◆ **Exercise instructions**:
List the three Open Model Zoo tools that the OpenVINO OCR tutorial names as used to download and convert the models.

◆ **Source extract**:
---

Optical Character Recognition (OCR) with OpenVINO™#

This Jupyter notebook can be launched on-line, opening an interactive environment in a browser window. You can also make a local installation. Choose one of the following options:

Google ColabGithub

This tutorial demonstrates how to perform optical character recognition (OCR) with OpenVINO models. It is a continuation of the hello-detection tutorial, which shows only text detection.

The horizontal-text-detection-0001 and text-recognition-resnet models are used together for text detection and then text recognition.

In this tutorial, Open Model Zoo tools including Model Downloader, Model Converter and Info Dumper are used to download and convert the models from Open Model Zoo. For more information, refer to the model-tools tutorial.

Table of contents:#

import platform

# Install openvino-dev package
%pip install -q "openvino-dev>=2024.0.0"  onnx torch pillow opencv-python --extra-index-url https://download.pytorch.org/whl/cpu

if platform.system() != "Windows":
    %pip install -q "matplotlib>=3.4"
else:
    %pip install -q "matplotlib>=3.4,<3.7"
ERROR: pip's dependency resolver does not currently take into account all the packages that are installed. This behaviour is the source of the following dependency conflicts.
openvino-tokenizers 2024.3.0.0.dev20240605 requires openvino~=2024.3.0.0.dev, but you have openvino 2024.1.0 which is incompatible.
Note: you may need to restart the kernel to use updated packages.
Note: you may need to restart the kernel to use updated packages.

Imports#

from pathlib import Path

import cv2
import matplotlib.pyplot as plt
import numpy as np
import openvino as ov
from IPython.display import Markdown, display
from PIL import Image

# Fetch `notebook_utils` module
import requests

r = requests.get(
    url="https://raw.githubusercontent.com/openvinotoolkit/openvino_notebooks/latest/utils/notebook_utils.py",
)

open("notebook_utils.py", "w").write(r.text)
from notebook_utils import load_image

Settings#

core = ov.Core()

model_dir = Path("model")
precision = "FP16"
detection_model = "horizontal-text-detection-0001"
recognition_model = "text-recognition-resnet-fc"

model_dir.mkdir(exist_ok=True)

---

◆ **The data**:
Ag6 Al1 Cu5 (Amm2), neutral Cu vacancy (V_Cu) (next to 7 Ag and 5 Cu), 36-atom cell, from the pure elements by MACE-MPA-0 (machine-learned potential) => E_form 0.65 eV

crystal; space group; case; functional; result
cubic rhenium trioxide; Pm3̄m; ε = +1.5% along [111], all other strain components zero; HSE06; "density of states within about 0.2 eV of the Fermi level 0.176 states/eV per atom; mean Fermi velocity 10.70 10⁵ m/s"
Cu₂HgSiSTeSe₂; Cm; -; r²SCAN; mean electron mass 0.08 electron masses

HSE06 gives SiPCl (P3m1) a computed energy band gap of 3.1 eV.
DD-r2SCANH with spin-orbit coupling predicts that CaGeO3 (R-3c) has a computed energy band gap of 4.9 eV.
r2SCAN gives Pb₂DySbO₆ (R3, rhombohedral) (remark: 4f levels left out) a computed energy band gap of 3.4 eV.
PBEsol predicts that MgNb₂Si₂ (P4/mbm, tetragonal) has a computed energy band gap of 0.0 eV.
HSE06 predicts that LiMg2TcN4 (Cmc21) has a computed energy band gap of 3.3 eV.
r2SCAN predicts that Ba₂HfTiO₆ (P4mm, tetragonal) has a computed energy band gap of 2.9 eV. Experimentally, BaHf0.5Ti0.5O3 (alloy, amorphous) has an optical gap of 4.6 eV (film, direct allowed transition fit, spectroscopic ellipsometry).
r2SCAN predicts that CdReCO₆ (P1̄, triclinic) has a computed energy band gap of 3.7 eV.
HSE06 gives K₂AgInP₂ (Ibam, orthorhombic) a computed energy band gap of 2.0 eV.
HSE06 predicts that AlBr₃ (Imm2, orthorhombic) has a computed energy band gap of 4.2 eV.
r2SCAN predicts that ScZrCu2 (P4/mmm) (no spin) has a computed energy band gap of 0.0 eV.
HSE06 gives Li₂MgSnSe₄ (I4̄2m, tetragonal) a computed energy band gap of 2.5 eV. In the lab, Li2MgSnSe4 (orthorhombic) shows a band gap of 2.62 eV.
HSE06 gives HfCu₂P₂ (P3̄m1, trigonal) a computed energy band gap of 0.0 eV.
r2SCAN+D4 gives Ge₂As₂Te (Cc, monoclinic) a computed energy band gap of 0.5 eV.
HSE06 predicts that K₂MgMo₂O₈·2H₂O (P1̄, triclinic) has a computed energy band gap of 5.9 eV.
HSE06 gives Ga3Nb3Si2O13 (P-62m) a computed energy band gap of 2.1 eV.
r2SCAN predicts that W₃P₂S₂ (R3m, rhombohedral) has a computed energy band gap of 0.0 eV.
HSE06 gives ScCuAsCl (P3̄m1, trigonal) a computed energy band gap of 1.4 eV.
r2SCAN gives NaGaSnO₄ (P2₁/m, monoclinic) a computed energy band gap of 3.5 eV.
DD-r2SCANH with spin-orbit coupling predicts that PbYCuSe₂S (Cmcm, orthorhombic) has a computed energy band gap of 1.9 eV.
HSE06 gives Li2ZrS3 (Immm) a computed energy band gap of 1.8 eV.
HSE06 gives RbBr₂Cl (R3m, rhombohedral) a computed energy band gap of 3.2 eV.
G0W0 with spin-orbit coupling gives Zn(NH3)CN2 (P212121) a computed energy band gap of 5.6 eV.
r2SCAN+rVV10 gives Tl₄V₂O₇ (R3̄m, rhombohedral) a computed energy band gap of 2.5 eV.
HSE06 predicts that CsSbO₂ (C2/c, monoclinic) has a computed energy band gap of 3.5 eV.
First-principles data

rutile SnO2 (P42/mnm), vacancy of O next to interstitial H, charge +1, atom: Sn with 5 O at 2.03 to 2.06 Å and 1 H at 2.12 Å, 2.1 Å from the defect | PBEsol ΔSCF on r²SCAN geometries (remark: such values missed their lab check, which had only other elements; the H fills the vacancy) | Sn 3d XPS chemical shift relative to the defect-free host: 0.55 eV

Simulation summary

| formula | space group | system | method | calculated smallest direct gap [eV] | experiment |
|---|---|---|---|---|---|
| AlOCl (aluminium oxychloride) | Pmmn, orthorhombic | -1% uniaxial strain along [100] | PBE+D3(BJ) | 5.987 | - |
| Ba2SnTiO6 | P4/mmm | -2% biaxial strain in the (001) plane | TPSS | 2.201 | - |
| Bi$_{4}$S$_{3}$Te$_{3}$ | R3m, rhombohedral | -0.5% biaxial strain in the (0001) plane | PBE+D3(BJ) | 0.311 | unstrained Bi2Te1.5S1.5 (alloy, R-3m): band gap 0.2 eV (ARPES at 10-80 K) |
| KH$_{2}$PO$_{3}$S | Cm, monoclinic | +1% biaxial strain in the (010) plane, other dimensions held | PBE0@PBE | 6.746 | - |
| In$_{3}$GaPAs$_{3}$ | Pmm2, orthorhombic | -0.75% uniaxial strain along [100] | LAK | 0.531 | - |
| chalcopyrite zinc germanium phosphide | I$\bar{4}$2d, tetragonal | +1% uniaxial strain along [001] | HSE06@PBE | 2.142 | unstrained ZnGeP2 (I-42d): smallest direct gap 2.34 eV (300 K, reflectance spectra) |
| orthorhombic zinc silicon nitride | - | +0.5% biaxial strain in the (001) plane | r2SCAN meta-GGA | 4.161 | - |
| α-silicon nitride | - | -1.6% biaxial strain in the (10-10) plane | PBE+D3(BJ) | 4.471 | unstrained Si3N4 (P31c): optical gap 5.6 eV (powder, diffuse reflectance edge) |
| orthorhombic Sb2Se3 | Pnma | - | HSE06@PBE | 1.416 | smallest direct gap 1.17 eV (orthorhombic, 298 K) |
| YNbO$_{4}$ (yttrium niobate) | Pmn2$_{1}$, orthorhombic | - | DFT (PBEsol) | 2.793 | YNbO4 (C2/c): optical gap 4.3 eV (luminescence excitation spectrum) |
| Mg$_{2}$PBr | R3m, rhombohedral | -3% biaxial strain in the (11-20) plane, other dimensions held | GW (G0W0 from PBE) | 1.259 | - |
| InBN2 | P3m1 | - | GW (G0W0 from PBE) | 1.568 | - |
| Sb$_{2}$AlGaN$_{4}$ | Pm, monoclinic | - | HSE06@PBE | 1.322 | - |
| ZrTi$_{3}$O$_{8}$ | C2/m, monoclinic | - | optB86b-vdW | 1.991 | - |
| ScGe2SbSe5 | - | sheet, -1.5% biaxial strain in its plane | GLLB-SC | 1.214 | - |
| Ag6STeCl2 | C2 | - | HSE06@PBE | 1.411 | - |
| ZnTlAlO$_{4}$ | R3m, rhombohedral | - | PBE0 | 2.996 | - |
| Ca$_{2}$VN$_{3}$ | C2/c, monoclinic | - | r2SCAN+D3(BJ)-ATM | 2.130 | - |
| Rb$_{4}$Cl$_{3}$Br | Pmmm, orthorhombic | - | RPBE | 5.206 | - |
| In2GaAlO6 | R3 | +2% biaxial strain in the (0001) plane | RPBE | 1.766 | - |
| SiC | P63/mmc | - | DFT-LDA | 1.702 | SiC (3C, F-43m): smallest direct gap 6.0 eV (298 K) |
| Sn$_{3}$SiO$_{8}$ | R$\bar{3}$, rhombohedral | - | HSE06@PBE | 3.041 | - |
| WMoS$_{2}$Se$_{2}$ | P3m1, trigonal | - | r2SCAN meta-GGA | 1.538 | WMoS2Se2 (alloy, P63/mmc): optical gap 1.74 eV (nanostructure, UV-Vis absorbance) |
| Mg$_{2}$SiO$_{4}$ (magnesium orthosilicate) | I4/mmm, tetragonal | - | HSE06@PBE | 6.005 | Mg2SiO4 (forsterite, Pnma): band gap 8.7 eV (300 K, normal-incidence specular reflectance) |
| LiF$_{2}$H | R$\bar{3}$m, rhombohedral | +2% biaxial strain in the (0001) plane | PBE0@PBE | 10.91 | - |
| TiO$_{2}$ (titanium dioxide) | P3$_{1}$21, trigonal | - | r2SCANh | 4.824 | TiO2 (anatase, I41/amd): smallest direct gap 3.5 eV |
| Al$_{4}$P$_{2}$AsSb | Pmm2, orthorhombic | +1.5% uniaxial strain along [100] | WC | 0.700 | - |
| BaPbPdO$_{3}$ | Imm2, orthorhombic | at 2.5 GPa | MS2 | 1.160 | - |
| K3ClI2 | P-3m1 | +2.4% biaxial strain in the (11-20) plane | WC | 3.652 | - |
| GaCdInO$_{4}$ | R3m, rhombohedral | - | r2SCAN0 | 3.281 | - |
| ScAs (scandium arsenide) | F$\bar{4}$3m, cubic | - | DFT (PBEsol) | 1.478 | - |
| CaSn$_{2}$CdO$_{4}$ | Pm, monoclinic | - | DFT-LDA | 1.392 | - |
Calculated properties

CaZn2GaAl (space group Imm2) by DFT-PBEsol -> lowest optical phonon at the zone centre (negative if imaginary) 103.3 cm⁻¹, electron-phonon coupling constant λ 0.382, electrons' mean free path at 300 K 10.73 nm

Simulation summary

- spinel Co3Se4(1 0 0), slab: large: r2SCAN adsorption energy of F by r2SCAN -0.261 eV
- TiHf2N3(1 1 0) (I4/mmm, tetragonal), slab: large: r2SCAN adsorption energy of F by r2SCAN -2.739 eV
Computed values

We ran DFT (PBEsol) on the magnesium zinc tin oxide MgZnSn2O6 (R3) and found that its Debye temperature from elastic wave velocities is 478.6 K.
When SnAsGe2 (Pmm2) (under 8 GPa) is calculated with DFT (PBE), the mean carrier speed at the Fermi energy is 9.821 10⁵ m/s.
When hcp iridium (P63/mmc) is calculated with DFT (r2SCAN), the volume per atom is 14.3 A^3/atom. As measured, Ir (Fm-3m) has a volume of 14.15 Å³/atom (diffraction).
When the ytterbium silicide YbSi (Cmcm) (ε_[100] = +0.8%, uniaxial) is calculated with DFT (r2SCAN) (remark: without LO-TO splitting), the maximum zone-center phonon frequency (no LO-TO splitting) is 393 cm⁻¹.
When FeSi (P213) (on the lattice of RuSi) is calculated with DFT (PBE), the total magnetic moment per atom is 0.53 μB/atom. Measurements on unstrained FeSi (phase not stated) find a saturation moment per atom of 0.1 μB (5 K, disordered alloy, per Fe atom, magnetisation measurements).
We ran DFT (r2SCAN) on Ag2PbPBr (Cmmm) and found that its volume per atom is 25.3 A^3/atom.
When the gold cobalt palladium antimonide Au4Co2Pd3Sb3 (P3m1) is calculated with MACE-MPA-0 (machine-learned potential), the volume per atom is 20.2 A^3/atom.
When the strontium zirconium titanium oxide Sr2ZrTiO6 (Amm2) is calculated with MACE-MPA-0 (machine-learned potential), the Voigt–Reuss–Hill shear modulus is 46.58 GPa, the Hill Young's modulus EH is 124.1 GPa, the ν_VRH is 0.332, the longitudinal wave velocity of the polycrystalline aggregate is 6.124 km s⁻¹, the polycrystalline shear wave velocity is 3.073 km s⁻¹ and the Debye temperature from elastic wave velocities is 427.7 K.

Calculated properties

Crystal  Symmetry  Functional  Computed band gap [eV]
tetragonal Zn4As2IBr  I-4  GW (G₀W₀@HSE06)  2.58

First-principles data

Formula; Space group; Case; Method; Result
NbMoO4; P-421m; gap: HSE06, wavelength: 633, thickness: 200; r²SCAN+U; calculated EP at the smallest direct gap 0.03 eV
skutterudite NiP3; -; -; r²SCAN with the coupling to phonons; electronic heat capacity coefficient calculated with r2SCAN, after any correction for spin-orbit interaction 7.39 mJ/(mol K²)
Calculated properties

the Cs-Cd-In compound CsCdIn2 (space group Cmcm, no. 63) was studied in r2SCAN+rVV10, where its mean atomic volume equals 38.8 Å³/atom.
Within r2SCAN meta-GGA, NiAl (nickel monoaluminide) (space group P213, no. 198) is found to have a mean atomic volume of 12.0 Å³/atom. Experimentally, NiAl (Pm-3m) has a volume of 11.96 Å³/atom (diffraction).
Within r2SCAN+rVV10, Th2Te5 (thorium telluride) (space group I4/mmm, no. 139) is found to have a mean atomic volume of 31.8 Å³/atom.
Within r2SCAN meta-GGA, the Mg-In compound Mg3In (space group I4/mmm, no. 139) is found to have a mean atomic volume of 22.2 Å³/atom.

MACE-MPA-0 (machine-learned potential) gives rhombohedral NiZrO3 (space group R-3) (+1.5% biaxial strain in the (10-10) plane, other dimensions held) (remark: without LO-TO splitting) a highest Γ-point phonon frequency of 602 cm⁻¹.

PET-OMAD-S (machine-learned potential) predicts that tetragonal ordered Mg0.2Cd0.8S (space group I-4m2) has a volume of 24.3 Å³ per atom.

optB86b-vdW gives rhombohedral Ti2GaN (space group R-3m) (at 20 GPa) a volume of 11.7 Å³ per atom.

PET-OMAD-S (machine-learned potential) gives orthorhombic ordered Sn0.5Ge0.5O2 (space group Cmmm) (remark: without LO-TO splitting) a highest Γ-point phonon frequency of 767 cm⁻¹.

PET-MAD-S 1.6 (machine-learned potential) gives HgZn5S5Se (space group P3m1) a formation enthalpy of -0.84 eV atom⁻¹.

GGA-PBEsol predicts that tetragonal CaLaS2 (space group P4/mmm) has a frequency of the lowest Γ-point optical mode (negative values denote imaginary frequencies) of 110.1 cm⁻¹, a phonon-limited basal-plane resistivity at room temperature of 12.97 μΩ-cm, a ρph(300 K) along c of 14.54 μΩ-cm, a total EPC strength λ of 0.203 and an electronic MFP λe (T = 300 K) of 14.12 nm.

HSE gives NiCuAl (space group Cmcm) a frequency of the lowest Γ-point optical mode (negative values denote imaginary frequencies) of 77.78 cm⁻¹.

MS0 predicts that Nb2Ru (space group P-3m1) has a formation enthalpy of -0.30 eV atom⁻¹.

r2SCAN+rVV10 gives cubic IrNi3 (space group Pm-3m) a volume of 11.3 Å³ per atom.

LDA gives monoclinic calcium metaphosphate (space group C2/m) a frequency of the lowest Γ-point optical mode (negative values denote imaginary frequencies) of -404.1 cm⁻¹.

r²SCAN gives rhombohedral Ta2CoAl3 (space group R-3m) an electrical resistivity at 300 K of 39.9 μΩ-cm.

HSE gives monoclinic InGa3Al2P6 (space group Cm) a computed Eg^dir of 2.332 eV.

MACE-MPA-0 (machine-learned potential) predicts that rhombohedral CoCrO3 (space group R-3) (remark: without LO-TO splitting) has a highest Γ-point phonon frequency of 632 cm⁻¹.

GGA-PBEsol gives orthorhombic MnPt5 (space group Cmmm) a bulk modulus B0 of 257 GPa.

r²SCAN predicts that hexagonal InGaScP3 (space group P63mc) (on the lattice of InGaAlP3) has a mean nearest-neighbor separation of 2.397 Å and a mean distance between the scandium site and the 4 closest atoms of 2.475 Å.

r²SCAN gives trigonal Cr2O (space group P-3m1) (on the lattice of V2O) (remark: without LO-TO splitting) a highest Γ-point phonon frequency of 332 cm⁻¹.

---

◆ **Finished task**:
Model Downloader, Model Converter and Info Dumper